■ **What to work on**
Word for word, copy each record that comes after this.

[[ Data to use, beginning ]]

Monoclinic Y2TaNbO8 from first principles

The starting structure is that of YNbO4 (C2/c), with 1/2 of the Nb replaced by Ta in one ordered arrangement.

We optimised the atoms and lattice with plane-wave PBEsol in VASP, keeping the symmetry. We then ran the hybrid HSE06@PBE (GPAW) on the result. For comparison we relaxed it with the machine-learned potential MACE-MPA-0.

Computing times, on virtual CPUs of a shared server
Method | k-points | One run
PBEsol (VASP) | 6×6×7 | not given
HSE06@PBE (GPAW) | 3×3×4 | 5.4 min on 8 CPUs
MACE-MPA-0 | n/a | under 1 s on 1 CPU
One run is the wall time to compute the 12-atom cell from scratch, at fixed geometry with those k-points, plus any analysis of its bands, orbitals and charges, which differs between methods.

In PBEsol, the conduction edge lies off the points of symmetry and was only roughly located, which at times puts the electron mass 10% or more off.

Band gap (eV): PBEsol gives 3.63, HSE06@PBE gives 5.65
Formation energy (eV/atom): PBEsol gives −3.335, MACE-MPA-0 gives −3.349
Volume per atom (Å³): PBEsol gives 12.08, MACE-MPA-0 gives 12.75
Bulk modulus (GPa): MACE-MPA-0 gives 142
Harmonic-mean electron mass (m_e): PBEsol gives 2.598
Harmonic-mean hole mass (m_e): PBEsol gives 1.81

In PBEsol the gap is indirect; the valence edge is mainly O p; the conduction edge is mainly Nb d. With 7×7×9 k-points in place of 6×6×7, PBEsol gives a harmonic-mean electron mass of 2.872 m_e.

At 0 K, MACE-MPA-0 finds no imaginary vibration in a supercell of 24 atoms.

The crystal is monoclinic (C2). Its primitive cell in extended XYZ format, in Å:
12
Lattice="5.4498 2.2734 2.6342 -5.4498 2.2734 2.6342 0 -5.0467 0.0001" pbc="T T T"
O -0.332 -1.483 3.899
O -0.332 0.983 1.369
O 0.339 -1.55 1.327
O 0.339 1.05 3.942
O -2.293 0.925 3.465
O -2.293 -1.425 1.803
O 2.302 1.102 1.802
O 2.302 -1.602 3.467
Y -4.025 2.273 2.634
Y 4.023 -0.25 2.634
Nb -1.129 -0.25 2.634
Ta 1.099 2.273 2.634

Y has 8 O at 2.28 to 2.43 Å; Ta has 6 O at 1.87 to 2.31 Å; Nb has 6 O at 1.85 to 2.36 Å.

[[ Data to use, end ]]

■ **Written answer**
Monoclinic Y2TaNbO8 from first principles

The starting structure is that of YNbO4 (C2/c), with 1/2 of the Nb replaced by Ta in one ordered arrangement.

We optimised the atoms and lattice with plane-wave PBEsol in VASP, keeping the symmetry. We then ran the hybrid HSE06@PBE (GPAW) on the result. For comparison we relaxed it with the machine-learned potential MACE-MPA-0.

Computing times, on virtual CPUs of a shared server
Method | k-points | One run
PBEsol (VASP) | 6×6×7 | not given
HSE06@PBE (GPAW) | 3×3×4 | 5.4 min on 8 CPUs
MACE-MPA-0 | n/a | under 1 s on 1 CPU
One run is the wall time to compute the 12-atom cell from scratch, at fixed geometry with those k-points, plus any analysis of its bands, orbitals and charges, which differs between methods.

In PBEsol, the conduction edge lies off the points of symmetry and was only roughly located, which at times puts the electron mass 10% or more off.

Band gap (eV): PBEsol gives 3.63, HSE06@PBE gives 5.65
Formation energy (eV/atom): PBEsol gives −3.335, MACE-MPA-0 gives −3.349
Volume per atom (Å³): PBEsol gives 12.08, MACE-MPA-0 gives 12.75
Bulk modulus (GPa): MACE-MPA-0 gives 142
Harmonic-mean electron mass (m_e): PBEsol gives 2.598
Harmonic-mean hole mass (m_e): PBEsol gives 1.81

In PBEsol the gap is indirect; the valence edge is mainly O p; the conduction edge is mainly Nb d. With 7×7×9 k-points in place of 6×6×7, PBEsol gives a harmonic-mean electron mass of 2.872 m_e.

At 0 K, MACE-MPA-0 finds no imaginary vibration in a supercell of 24 atoms.

The crystal is monoclinic (C2). Its primitive cell in extended XYZ format, in Å:
12
Lattice="5.4498 2.2734 2.6342 -5.4498 2.2734 2.6342 0 -5.0467 0.0001" pbc="T T T"
O -0.332 -1.483 3.899
O -0.332 0.983 1.369
O 0.339 -1.55 1.327
O 0.339 1.05 3.942
O -2.293 0.925 3.465
O -2.293 -1.425 1.803
O 2.302 1.102 1.802
O 2.302 -1.602 3.467
Y -4.025 2.273 2.634
Y 4.023 -0.25 2.634
Nb -1.129 -0.25 2.634
Ta 1.099 2.273 2.634

Y has 8 O at 2.28 to 2.43 Å; Ta has 6 O at 1.87 to 2.31 Å; Nb has 6 O at 1.85 to 2.36 Å.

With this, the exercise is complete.